> [Problem description]:
Your answer is the lines below, exactly, from the one that contains "of 0.00 eV." through the one that contains "According to r2SCAN+U, the", both included.

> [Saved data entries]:

----------------------------------------

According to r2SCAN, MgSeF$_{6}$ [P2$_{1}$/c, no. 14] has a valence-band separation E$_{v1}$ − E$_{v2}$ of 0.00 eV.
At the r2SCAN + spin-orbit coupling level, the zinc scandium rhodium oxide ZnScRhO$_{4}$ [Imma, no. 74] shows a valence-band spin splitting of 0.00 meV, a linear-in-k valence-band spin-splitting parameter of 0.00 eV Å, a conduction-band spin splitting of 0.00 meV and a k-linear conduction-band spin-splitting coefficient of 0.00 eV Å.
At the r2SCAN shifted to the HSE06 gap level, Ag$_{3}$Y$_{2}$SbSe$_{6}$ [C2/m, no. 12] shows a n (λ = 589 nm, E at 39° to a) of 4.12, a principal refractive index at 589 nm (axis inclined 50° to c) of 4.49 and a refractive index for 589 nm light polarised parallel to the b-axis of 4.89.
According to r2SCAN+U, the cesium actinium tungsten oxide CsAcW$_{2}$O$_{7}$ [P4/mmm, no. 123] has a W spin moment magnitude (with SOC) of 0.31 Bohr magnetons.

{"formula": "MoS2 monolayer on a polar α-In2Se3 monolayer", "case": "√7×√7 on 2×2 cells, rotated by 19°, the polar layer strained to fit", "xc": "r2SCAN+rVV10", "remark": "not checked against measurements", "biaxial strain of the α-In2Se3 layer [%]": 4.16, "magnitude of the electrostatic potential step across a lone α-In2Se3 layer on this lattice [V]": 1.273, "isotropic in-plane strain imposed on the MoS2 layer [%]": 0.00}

----------------------------------------

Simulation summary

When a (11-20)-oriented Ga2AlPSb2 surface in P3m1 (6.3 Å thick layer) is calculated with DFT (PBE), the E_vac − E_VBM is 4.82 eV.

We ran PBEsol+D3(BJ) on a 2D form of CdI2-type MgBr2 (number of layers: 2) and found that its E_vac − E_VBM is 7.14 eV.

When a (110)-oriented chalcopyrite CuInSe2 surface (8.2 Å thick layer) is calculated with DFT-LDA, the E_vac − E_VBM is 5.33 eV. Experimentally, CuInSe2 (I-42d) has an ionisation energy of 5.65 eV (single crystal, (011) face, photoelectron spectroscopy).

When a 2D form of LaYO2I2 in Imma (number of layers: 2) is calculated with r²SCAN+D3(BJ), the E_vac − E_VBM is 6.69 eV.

----------------------------------------

> [Response area]:
According to r2SCAN, MgSeF$_{6}$ [P2$_{1}$/c, no. 14] has a valence-band separation E$_{v1}$ − E$_{v2}$ of 0.00 eV.
At the r2SCAN + spin-orbit coupling level, the zinc scandium rhodium oxide ZnScRhO$_{4}$ [Imma, no. 74] shows a valence-band spin splitting of 0.00 meV, a linear-in-k valence-band spin-splitting parameter of 0.00 eV Å, a conduction-band spin splitting of 0.00 meV and a k-linear conduction-band spin-splitting coefficient of 0.00 eV Å.
At the r2SCAN shifted to the HSE06 gap level, Ag$_{3}$Y$_{2}$SbSe$_{6}$ [C2/m, no. 12] shows a n (λ = 589 nm, E at 39° to a) of 4.12, a principal refractive index at 589 nm (axis inclined 50° to c) of 4.49 and a refractive index for 589 nm light polarised parallel to the b-axis of 4.89.
According to r2SCAN+U, the cesium actinium tungsten oxide CsAcW$_{2}$O$_{7}$ [P4/mmm, no. 123] has a W spin moment magnitude (with SOC) of 0.31 Bohr magnetons.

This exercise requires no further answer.